Goal of the exercise:
Replicate the data exactly, every line included.

Collected data:

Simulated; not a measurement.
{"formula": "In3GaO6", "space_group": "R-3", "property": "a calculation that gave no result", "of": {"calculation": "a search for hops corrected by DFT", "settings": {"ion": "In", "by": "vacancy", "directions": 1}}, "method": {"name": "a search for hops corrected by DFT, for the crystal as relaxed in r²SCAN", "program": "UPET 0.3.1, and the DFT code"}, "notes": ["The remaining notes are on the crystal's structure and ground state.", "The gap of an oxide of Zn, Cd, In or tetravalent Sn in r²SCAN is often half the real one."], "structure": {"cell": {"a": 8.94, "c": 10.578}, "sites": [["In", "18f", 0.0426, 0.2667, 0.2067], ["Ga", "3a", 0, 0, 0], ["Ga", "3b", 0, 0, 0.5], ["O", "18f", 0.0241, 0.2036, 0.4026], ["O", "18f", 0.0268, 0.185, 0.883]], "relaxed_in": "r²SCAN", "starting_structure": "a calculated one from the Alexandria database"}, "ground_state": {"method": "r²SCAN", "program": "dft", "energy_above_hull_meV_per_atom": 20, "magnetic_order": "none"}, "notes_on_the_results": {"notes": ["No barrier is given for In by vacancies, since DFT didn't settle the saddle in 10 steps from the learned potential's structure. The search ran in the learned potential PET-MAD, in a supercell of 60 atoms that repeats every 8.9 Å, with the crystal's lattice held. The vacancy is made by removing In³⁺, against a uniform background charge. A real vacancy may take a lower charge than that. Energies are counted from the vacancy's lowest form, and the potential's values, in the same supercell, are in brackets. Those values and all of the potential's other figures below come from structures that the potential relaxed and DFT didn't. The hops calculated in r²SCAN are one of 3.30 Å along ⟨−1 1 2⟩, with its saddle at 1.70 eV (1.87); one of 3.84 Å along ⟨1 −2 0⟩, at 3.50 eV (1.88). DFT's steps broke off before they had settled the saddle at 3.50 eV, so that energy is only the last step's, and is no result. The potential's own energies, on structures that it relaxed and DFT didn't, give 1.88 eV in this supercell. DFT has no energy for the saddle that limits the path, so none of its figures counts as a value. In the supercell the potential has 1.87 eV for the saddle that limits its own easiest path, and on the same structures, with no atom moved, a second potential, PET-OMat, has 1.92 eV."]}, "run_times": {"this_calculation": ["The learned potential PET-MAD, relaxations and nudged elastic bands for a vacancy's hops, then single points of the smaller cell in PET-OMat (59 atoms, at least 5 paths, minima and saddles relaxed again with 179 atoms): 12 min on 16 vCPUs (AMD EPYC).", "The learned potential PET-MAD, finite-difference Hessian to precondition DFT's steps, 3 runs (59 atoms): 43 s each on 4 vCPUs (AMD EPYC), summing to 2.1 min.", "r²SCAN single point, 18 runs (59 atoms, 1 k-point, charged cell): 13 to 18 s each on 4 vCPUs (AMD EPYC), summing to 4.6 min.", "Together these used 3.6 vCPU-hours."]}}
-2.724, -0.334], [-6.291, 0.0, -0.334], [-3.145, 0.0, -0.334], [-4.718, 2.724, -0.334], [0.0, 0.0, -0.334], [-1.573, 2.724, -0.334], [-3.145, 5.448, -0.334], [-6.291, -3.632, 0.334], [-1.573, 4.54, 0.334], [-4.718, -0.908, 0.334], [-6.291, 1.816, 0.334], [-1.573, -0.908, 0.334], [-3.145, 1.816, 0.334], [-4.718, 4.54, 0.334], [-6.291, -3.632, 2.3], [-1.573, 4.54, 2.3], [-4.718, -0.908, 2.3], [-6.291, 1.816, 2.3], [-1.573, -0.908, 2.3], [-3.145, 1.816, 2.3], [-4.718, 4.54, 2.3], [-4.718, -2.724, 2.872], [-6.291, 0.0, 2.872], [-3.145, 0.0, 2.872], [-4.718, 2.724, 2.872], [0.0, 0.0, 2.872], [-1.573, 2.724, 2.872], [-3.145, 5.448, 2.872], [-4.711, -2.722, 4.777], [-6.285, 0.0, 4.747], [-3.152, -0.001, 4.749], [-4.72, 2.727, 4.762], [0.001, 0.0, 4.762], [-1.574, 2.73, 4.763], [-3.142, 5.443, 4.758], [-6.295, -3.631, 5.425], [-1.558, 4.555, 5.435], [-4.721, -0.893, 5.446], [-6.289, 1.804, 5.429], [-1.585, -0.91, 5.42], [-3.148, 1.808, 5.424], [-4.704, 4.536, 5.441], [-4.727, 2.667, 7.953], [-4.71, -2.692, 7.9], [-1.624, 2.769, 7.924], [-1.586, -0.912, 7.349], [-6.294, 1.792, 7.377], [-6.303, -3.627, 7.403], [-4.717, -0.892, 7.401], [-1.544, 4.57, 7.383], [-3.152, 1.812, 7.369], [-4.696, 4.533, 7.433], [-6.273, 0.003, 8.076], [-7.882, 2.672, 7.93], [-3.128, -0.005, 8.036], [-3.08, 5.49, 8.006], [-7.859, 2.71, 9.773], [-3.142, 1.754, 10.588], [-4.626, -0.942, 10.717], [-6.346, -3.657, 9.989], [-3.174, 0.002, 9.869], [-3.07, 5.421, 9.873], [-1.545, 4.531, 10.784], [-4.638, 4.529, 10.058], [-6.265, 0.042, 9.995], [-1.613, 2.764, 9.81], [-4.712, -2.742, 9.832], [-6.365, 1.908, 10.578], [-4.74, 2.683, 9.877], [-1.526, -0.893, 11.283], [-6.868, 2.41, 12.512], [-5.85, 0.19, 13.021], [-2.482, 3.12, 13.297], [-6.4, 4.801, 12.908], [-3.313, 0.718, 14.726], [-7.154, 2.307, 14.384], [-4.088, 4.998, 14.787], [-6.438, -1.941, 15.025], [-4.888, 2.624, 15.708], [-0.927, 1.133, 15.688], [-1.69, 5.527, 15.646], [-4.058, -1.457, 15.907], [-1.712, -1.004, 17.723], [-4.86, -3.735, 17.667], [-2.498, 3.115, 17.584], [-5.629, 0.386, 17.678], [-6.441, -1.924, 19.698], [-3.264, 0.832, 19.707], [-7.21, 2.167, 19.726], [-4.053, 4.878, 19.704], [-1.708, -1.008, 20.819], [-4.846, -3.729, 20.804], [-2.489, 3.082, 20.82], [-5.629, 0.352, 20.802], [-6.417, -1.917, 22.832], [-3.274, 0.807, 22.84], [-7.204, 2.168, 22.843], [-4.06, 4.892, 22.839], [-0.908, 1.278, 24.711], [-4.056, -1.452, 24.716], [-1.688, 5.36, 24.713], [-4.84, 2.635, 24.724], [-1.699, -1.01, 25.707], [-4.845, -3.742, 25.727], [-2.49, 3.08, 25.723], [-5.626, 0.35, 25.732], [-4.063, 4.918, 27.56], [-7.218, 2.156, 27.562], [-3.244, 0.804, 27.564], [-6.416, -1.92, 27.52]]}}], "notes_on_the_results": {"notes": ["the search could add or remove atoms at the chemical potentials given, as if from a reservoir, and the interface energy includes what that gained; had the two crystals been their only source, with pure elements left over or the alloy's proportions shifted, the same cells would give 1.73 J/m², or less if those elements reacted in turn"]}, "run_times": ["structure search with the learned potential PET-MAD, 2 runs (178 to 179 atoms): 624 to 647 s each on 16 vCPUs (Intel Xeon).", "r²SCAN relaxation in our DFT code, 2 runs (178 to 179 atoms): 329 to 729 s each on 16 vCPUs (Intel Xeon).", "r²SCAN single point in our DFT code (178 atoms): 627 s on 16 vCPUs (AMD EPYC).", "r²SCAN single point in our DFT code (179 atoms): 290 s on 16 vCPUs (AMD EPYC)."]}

Task output:
Simulated; not a measurement.
{"formula": "In3GaO6", "space_group": "R-3", "property": "a calculation that gave no result", "of": {"calculation": "a search for hops corrected by DFT", "settings": {"ion": "In", "by": "vacancy", "directions": 1}}, "method": {"name": "a search for hops corrected by DFT, for the crystal as relaxed in r²SCAN", "program": "UPET 0.3.1, and the DFT code"}, "notes": ["The remaining notes are on the crystal's structure and ground state.", "The gap of an oxide of Zn, Cd, In or tetravalent Sn in r²SCAN is often half the real one."], "structure": {"cell": {"a": 8.94, "c": 10.578}, "sites": [["In", "18f", 0.0426, 0.2667, 0.2067], ["Ga", "3a", 0, 0, 0], ["Ga", "3b", 0, 0, 0.5], ["O", "18f", 0.0241, 0.2036, 0.4026], ["O", "18f", 0.0268, 0.185, 0.883]], "relaxed_in": "r²SCAN", "starting_structure": "a calculated one from the Alexandria database"}, "ground_state": {"method": "r²SCAN", "program": "dft", "energy_above_hull_meV_per_atom": 20, "magnetic_order": "none"}, "notes_on_the_results": {"notes": ["No barrier is given for In by vacancies, since DFT didn't settle the saddle in 10 steps from the learned potential's structure. The search ran in the learned potential PET-MAD, in a supercell of 60 atoms that repeats every 8.9 Å, with the crystal's lattice held. The vacancy is made by removing In³⁺, against a uniform background charge. A real vacancy may take a lower charge than that. Energies are counted from the vacancy's lowest form, and the potential's values, in the same supercell, are in brackets. Those values and all of the potential's other figures below come from structures that the potential relaxed and DFT didn't. The hops calculated in r²SCAN are one of 3.30 Å along ⟨−1 1 2⟩, with its saddle at 1.70 eV (1.87); one of 3.84 Å along ⟨1 −2 0⟩, at 3.50 eV (1.88). DFT's steps broke off before they had settled the saddle at 3.50 eV, so that energy is only the last step's, and is no result. The potential's own energies, on structures that it relaxed and DFT didn't, give 1.88 eV in this supercell. DFT has no energy for the saddle that limits the path, so none of its figures counts as a value. In the supercell the potential has 1.87 eV for the saddle that limits its own easiest path, and on the same structures, with no atom moved, a second potential, PET-OMat, has 1.92 eV."]}, "run_times": {"this_calculation": ["The learned potential PET-MAD, relaxations and nudged elastic bands for a vacancy's hops, then single points of the smaller cell in PET-OMat (59 atoms, at least 5 paths, minima and saddles relaxed again with 179 atoms): 12 min on 16 vCPUs (AMD EPYC).", "The learned potential PET-MAD, finite-difference Hessian to precondition DFT's steps, 3 runs (59 atoms): 43 s each on 4 vCPUs (AMD EPYC), summing to 2.1 min.", "r²SCAN single point, 18 runs (59 atoms, 1 k-point, charged cell): 13 to 18 s each on 4 vCPUs (AMD EPYC), summing to 4.6 min.", "Together these used 3.6 vCPU-hours."]}}
-2.724, -0.334], [-6.291, 0.0, -0.334], [-3.145, 0.0, -0.334], [-4.718, 2.724, -0.334], [0.0, 0.0, -0.334], [-1.573, 2.724, -0.334], [-3.145, 5.448, -0.334], [-6.291, -3.632, 0.334], [-1.573, 4.54, 0.334], [-4.718, -0.908, 0.334], [-6.291, 1.816, 0.334], [-1.573, -0.908, 0.334], [-3.145, 1.816, 0.334], [-4.718, 4.54, 0.334], [-6.291, -3.632, 2.3], [-1.573, 4.54, 2.3], [-4.718, -0.908, 2.3], [-6.291, 1.816, 2.3], [-1.573, -0.908, 2.3], [-3.145, 1.816, 2.3], [-4.718, 4.54, 2.3], [-4.718, -2.724, 2.872], [-6.291, 0.0, 2.872], [-3.145, 0.0, 2.872], [-4.718, 2.724, 2.872], [0.0, 0.0, 2.872], [-1.573, 2.724, 2.872], [-3.145, 5.448, 2.872], [-4.711, -2.722, 4.777], [-6.285, 0.0, 4.747], [-3.152, -0.001, 4.749], [-4.72, 2.727, 4.762], [0.001, 0.0, 4.762], [-1.574, 2.73, 4.763], [-3.142, 5.443, 4.758], [-6.295, -3.631, 5.425], [-1.558, 4.555, 5.435], [-4.721, -0.893, 5.446], [-6.289, 1.804, 5.429], [-1.585, -0.91, 5.42], [-3.148, 1.808, 5.424], [-4.704, 4.536, 5.441], [-4.727, 2.667, 7.953], [-4.71, -2.692, 7.9], [-1.624, 2.769, 7.924], [-1.586, -0.912, 7.349], [-6.294, 1.792, 7.377], [-6.303, -3.627, 7.403], [-4.717, -0.892, 7.401], [-1.544, 4.57, 7.383], [-3.152, 1.812, 7.369], [-4.696, 4.533, 7.433], [-6.273, 0.003, 8.076], [-7.882, 2.672, 7.93], [-3.128, -0.005, 8.036], [-3.08, 5.49, 8.006], [-7.859, 2.71, 9.773], [-3.142, 1.754, 10.588], [-4.626, -0.942, 10.717], [-6.346, -3.657, 9.989], [-3.174, 0.002, 9.869], [-3.07, 5.421, 9.873], [-1.545, 4.531, 10.784], [-4.638, 4.529, 10.058], [-6.265, 0.042, 9.995], [-1.613, 2.764, 9.81], [-4.712, -2.742, 9.832], [-6.365, 1.908, 10.578], [-4.74, 2.683, 9.877], [-1.526, -0.893, 11.283], [-6.868, 2.41, 12.512], [-5.85, 0.19, 13.021], [-2.482, 3.12, 13.297], [-6.4, 4.801, 12.908], [-3.313, 0.718, 14.726], [-7.154, 2.307, 14.384], [-4.088, 4.998, 14.787], [-6.438, -1.941, 15.025], [-4.888, 2.624, 15.708], [-0.927, 1.133, 15.688], [-1.69, 5.527, 15.646], [-4.058, -1.457, 15.907], [-1.712, -1.004, 17.723], [-4.86, -3.735, 17.667], [-2.498, 3.115, 17.584], [-5.629, 0.386, 17.678], [-6.441, -1.924, 19.698], [-3.264, 0.832, 19.707], [-7.21, 2.167, 19.726], [-4.053, 4.878, 19.704], [-1.708, -1.008, 20.819], [-4.846, -3.729, 20.804], [-2.489, 3.082, 20.82], [-5.629, 0.352, 20.802], [-6.417, -1.917, 22.832], [-3.274, 0.807, 22.84], [-7.204, 2.168, 22.843], [-4.06, 4.892, 22.839], [-0.908, 1.278, 24.711], [-4.056, -1.452, 24.716], [-1.688, 5.36, 24.713], [-4.84, 2.635, 24.724], [-1.699, -1.01, 25.707], [-4.845, -3.742, 25.727], [-2.49, 3.08, 25.723], [-5.626, 0.35, 25.732], [-4.063, 4.918, 27.56], [-7.218, 2.156, 27.562], [-3.244, 0.804, 27.564], [-6.416, -1.92, 27.52]]}}], "notes_on_the_results": {"notes": ["the search could add or remove atoms at the chemical potentials given, as if from a reservoir, and the interface energy includes what that gained; had the two crystals been their only source, with pure elements left over or the alloy's proportions shifted, the same cells would give 1.73 J/m², or less if those elements reacted in turn"]}, "run_times": ["structure search with the learned potential PET-MAD, 2 runs (178 to 179 atoms): 624 to 647 s each on 16 vCPUs (Intel Xeon).", "r²SCAN relaxation in our DFT code, 2 runs (178 to 179 atoms): 329 to 729 s each on 16 vCPUs (Intel Xeon).", "r²SCAN single point in our DFT code (178 atoms): 627 s on 16 vCPUs (AMD EPYC).", "r²SCAN single point in our DFT code (179 atoms): 290 s on 16 vCPUs (AMD EPYC)."]}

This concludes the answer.